The dichotomy: comfort in a wild land.
Life is a destructive pursuit—our position comes at the expense of so much. Yet so little of what we destroy is by our own hand. Seldom do we find ourselves behind the wrecking ball. Nowhere is this more true than in America. Opportunity—the payoff of so much destruction—abounds, but not all are worth what they cost: much has been sacrificed in our race for a cheaper and more plentiful material world.
The barbarians of development and commercialization are forever beating upon the gates of our last wild refuges. Yet much untouched wildness remains worth protecting and it is the commercial potential of these places that is our most valuable weapon in their defense.
Much about my wild experiences illustrates this central dichotomy of American wilderness. We made Seattle from California's central coast in less than two hours and descended in comfort through the tumult of a building storm. We rented a car and sipped African coffee as sun-bloodied clouds broke like waves upon the great volcano. We entered the pitchest shadow of both Earth and old-growth forest ascending the southern limb of Tacoma to find a warm bed nestled along the Nisqually.
In the morning I woke and climbed a rain-soaked ribbon of slate. Winding through dense fog, I drove with no destination in mind. Here and there the curtain of pine opened to reveal a white and murky world beyond. Before the road reached the yawning scar of spring melts, I turned off at Christine Falls. Alone and cold, I made a few images of the falls. At moments like this, my gaze is cast back toward the hectic pace of daily life, back across the scar my own existence is bound to cut across the Earth. I wonder what life is like for a Douglas fir in the katabatic wind of the great mountain—bound for centuries to a small patch of rock where “nature red in tooth and claw” surely compares favorably with the sting of an eight-month winter. Is it paradise? Is it interminable? Privilege and immense opportunity aside, the singularity of life leaves so many questions behind.
Perhaps some romanticize a retreat to an anachronistic idea of what life should be. Perhaps some would abandon modernity—but not I. The box is open and evils loosed. The central question now is, how can we ensure the persistence of conservation?
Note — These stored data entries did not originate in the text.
1. wurtzite GaN: HSE06 enthalpy of formation -0.56 eV/atom; vs observed: formation enthalpy -100 kJ/mol
2. Ti3Te4 [C2/m]: r2SCAN+rVV10 enthalpy of formation -0.88 eV/atom
3. PtIn2I6 [R-3]: r2SCAN+rVV10 enthalpy of formation -0.33 eV/atom
4. Hf3Tc3GaGe2 [P-62m]: r²SCAN enthalpy of formation -0.68 eV/atom
5. CaCo2Ge2 [I4/mmm]: r²SCAN enthalpy of formation -0.40 eV/atom
6. NbON [Pca21]: optB86b-vdW enthalpy of formation -1.90 eV/atom
7. HgTiO3 [C2/m]: r2SCAN+D4 enthalpy of formation -2.18 eV/atom
8. K2TiOF4 [P4mm]: HSE06 enthalpy of formation -3.23 eV/atom
9. CaGaAl [P-6m2]: PBEsol enthalpy of formation -0.40 eV/atom
10. CsRh2P2 [I4/mmm]: r²SCAN enthalpy of formation -0.87 eV/atom
11. CoTe2 [C2/m]: r2SCAN+rVV10 enthalpy of formation -0.18 eV/atom; vs observed: CoTe2 (Pnnm): formation enthalpy -19.5 kcal/mol (measured at 603-723 K, corrected to 298 K with estimated heat capacity change, emf cell)
12. LaRuSn [Pnma]: r²SCAN enthalpy of formation -0.58 eV/atom
13. TbAlGeTe [P3m1]: PBEsol enthalpy of formation -0.72 eV/atom
14. Mg2RhAl [F-43m]: PBEsol enthalpy of formation -0.37 eV/atom
15. ordered Cs0.5Rb0.5ClF [I4mm]: r²SCAN enthalpy of formation -2.00 eV/atom
16. Ca2Ag2Be15 [R-3m]: r²SCAN enthalpy of formation 0.10 eV/atom
17. Na2Ti2Sb2O [I4/mmm]: r2SCAN+rVV10 enthalpy of formation -1.26 eV/atom
18. NO3Cl [P21/m]: vdW-DF3-opt2 enthalpy of formation -0.22 eV/atom
19. Bi2Pd2O7 [Fd-3m]: r²SCAN enthalpy of formation -0.87 eV/atom
20. ordered Na0.5Li1.5SO4 [P3]: r²SCAN enthalpy of formation -2.01 eV/atom
21. NaInSi2O6 pyroxene: HSE06 enthalpy of formation -2.49 eV/atom
22. Ba3PbS4 [I4/mmm]: r²SCAN enthalpy of formation -1.98 eV/atom
23. Sc2Zr2C3 [Cmmm]: r2SCAN+rVV10 enthalpy of formation -0.82 eV/atom
24. Eu2SnF6 [I4/mmm]: r2SCAN+rVV10 enthalpy of formation -3.53 eV/atom
25. C15 CaAl2: r²SCAN enthalpy of formation -0.36 eV/atom; vs observed: formation enthalpy -100 kJ/mol
26. LuOBr [Pmmn]: r2SCAN+D4 enthalpy of formation -3.15 eV/atom
27. LiSnAs [Pca21]: r²SCAN enthalpy of formation -0.36 eV/atom
28. RbRhP [P4/nmm]: vdW-DF3-opt2 enthalpy of formation -0.62 eV/atom
29. YTh3C3O [Pm-3m]: r²SCAN enthalpy of formation -1.10 eV/atom
30. MnSbTe2Br [P3m1]: r2SCAN+rVV10 enthalpy of formation -0.50 eV/atom
31. hexagonal ZrP [P63/mmc]: r²SCAN enthalpy of formation -1.56 eV/atom
32. Ca4Bi3Sb [Pm-3m]: r²SCAN enthalpy of formation -0.70 eV/atom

First-principles data

| Formula | System | Method | Remark | Activation energy barrier [eV] |
|---|---|---|---|---|
| amorphous SiO2 with 4.1 OH per nm² | reaction C2F3O2* + H* → CF3COOH at a full inhibitor layer of CF3COOH (bound by CF3COOH + OH* → C2O2F3* + H2O; 3.4 per nm²), 1.45 nm² cell | rev-vdW-DF2//r2SCAN+rVV10 | r2SCAN+rVV10 missed its lab check on layers' densities and losses; a lower path may exist; one patch of a glass that a learned potential made; the products lie above the transition state; the slab has a lower form | 0.48 |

Calculated properties

compound  symmetry  functional  mean interband ε2 from 800 to 2500 nm
Ba2Zn2Bi3  Cmcm  r2SCAN+rVV10  15
strontium cobalt gallium nitride Sr2CoGaN  P4/mmm  DFT-r2SCAN  28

First-principles data

Formula  Space group  System  Theory  Remark  Result
zinc-blende AlP  F-43m  +1.5% biaxial strain in the (111) plane  DFT-r2SCAN  -  E_strained − E_unstrained 5.693 meV atom⁻¹; average of the two in-plane principal stresses (tension taken as positive) 2.898 GPa
ZnTe  F-43m  +1.2% uniaxial strain along [001]  DFT-PBEsol  -  E_strained − E_unstrained 0.404 meV atom⁻¹; uniaxial stress σ (positive in tension) 0.526 GPa
Pb5SnS4Se2  P-3m1, no. 164  (11-20) in-plane biaxial strain of +1.2%  DFT-PBEsol  -  E_strained − E_unstrained 1.877 meV atom⁻¹; average of the two in-plane principal stresses (tension taken as positive) 1.024 GPa
CaBiAsO6  P312  +1% biaxial strain in the (11-20) plane  DFT-PBEsol  -  E_strained − E_unstrained 1.270 meV atom⁻¹; average of the two in-plane principal stresses (tension taken as positive) 1.531 GPa
Ni2AgCuIn2  P3m1, no. 156  (11-20) in-plane biaxial strain of -2%  DFT-PBEsol  doubtful  E_strained − E_unstrained 7.412 meV atom⁻¹
ε-InSe  -  (0001) in-plane biaxial strain of -1.2%  PET-OMat-S+D3(BJ) (machine-learned potential)  -  E_strained − E_unstrained 1.988 meV atom⁻¹; average of the two in-plane principal stresses (tension taken as positive) -0.925 GPa
Ga3Al2P2Sb3  R3m  +4.5% shear strain between [11-20] and [1-100]  r2SCAN+rVV10  -  E_strained − E_unstrained 6.946 meV atom⁻¹; tangential stress 1.972 GPa
Cs2Cd2SSe2  C2/m, no. 12  (100) in-plane biaxial strain of +1%  SevenNet-0+D3(BJ) (machine-learned potential)  -  E_strained − E_unstrained 0.696 meV atom⁻¹; average of the two in-plane principal stresses (tension taken as positive) 0.330 GPa
In4N3As  P3m1, no. 156  -1.2% uniaxial deformation along [0001]  HISS  -  E_strained − E_unstrained 1.526 meV atom⁻¹; uniaxial stress σ (positive in tension) -2.264 GPa
Mg3NSb  Pm-3m, no. 221  (001) in-plane biaxial strain of -1.6%  DFT-PBEsol  -  E_strained − E_unstrained 4.686 meV atom⁻¹; average of the two in-plane principal stresses (tension taken as positive) -2.933 GPa
PbO2  C2/m, no. 12  +3% uniaxial deformation along [010]  PET-OMat-S (machine-learned potential)  -  E_strained − E_unstrained 6.068 meV atom⁻¹; uniaxial stress σ (positive in tension) 4.112 GPa
SnPbGe2Si8  P1  +2.4% biaxial strain in the (010) plane  DFT (LDA)  -  E_strained − E_unstrained 13.05 meV atom⁻¹; average of the two in-plane principal stresses (tension taken as positive) 3.838 GPa
SnSi5C6  P3m1  -0.8% biaxial strain in the (0001) plane  DFT-PBEsol  -  E_strained − E_unstrained 2.427 meV atom⁻¹; average of the two in-plane principal stresses (tension taken as positive) -4.303 GPa
K2CaH3F  Immm, no. 71  (001) in-plane biaxial strain of +0.5%  DFT-PBEsol  -  E_strained − E_unstrained 0.126 meV atom⁻¹; average of the two in-plane principal stresses (tension taken as positive) 0.345 GPa
C49 HfSi2  Cmcm  +0.5% biaxial strain in the (010) plane  PET-OMat-S (machine-learned potential)  -  E_strained − E_unstrained 0.615 meV atom⁻¹; average of the two in-plane principal stresses (tension taken as positive) 1.230 GPa
ordered In0.5Al0.5N  R-3m, no. 166  +1.6% (11-20) biaxial strain, out-of-plane dimension fixed  PET-MAD-S 1.6+D3(BJ) (machine-learned potential)  -  E_strained − E_unstrained 8.829 meV atom⁻¹; average of the two in-plane principal stresses (tension taken as positive) 8.253 GPa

How can we use what opportunity is given to better ourselves and others?
The itch to return just under my skin.
This is the question that faces parks today and it is asked not just from within: just yesterday, this topic sprung up in conversation online with friends. Industrial tourism both threatens and sustains the parks. I am loathe to wholly condemn it simply because I know I could not visit the parks without roads and without lodging—my days of backpacking are both behind and far in front of me. My hope is that park visitation is a positive experience for others as it is for me; that visiting the National Parks continues to build faith in its mission.
Landscape photography may have started for me as an attempt to collect a portfolio of beautiful images but it quickly turned into a method to lose myself somewhere beautiful. Words often fail when I try to express what it means to me to make a few photographs in some place as sublime as Mount Rainier National Park. Could I bottle and share an approximation of the feeling we would have seen our last box store built. Instead I can share only photographs and a few sentences.
I’m not after post-card images. The past two years of living in California, of exploring the coasts and the mountains I am left of sound opinion that a photograph’s power is in its ability to share a genuine moment. My younger self may have been disappointed with the fog that obscured whatever early morning color might have come from sunrise, but I was giddy. Fog means terrific, soft light. Fog means drama and the chance to focus on the world within five inches of your face.
The falls sent out a tongue of cold mist whose path was notable even above the fog and chill of night not yet shook loose from the fragrant trees. The irony of Rainier is that it is a volcano that flows everywhere with ice and water. Standing before the falls amongst centuries-old firs, one must remind himself that man and pine alike are just visitors to a perilous land.
Years ago, I had the pleasure of waiting for sunrise along the rain-kissed roadside cliffs of Tahoe and Glacier National Park. The world of rock and trees and fog are everywhere similar and are nowhere the same. Minarets of stone wring the very water from the air and wear the spoils. Vast armies of evergreens pour over the foothills and march onward into the permafrost until they can climb no more, twisted and stunted in the frigid breath of the mountain. Wherever I go, I hold the scent of falling water and pine resin in my mind and the itch to return just under my skin.
In the past 200 years we’ve transformed nearly all the wild places of the Earth. I fetishize wildness, I’ll admit it. I doubt, however, that my love for it is any deeper than the apathy that exists elsewhere towards its destruction; and, so, if there is any role for one amateur photographer and nature lover in the support of parks—I am only too happy to play my part.
In these experiences, I constantly reflect on whether my coming to these places or my consumption of photography has done anything to contribute to their preservation. I never have an answer.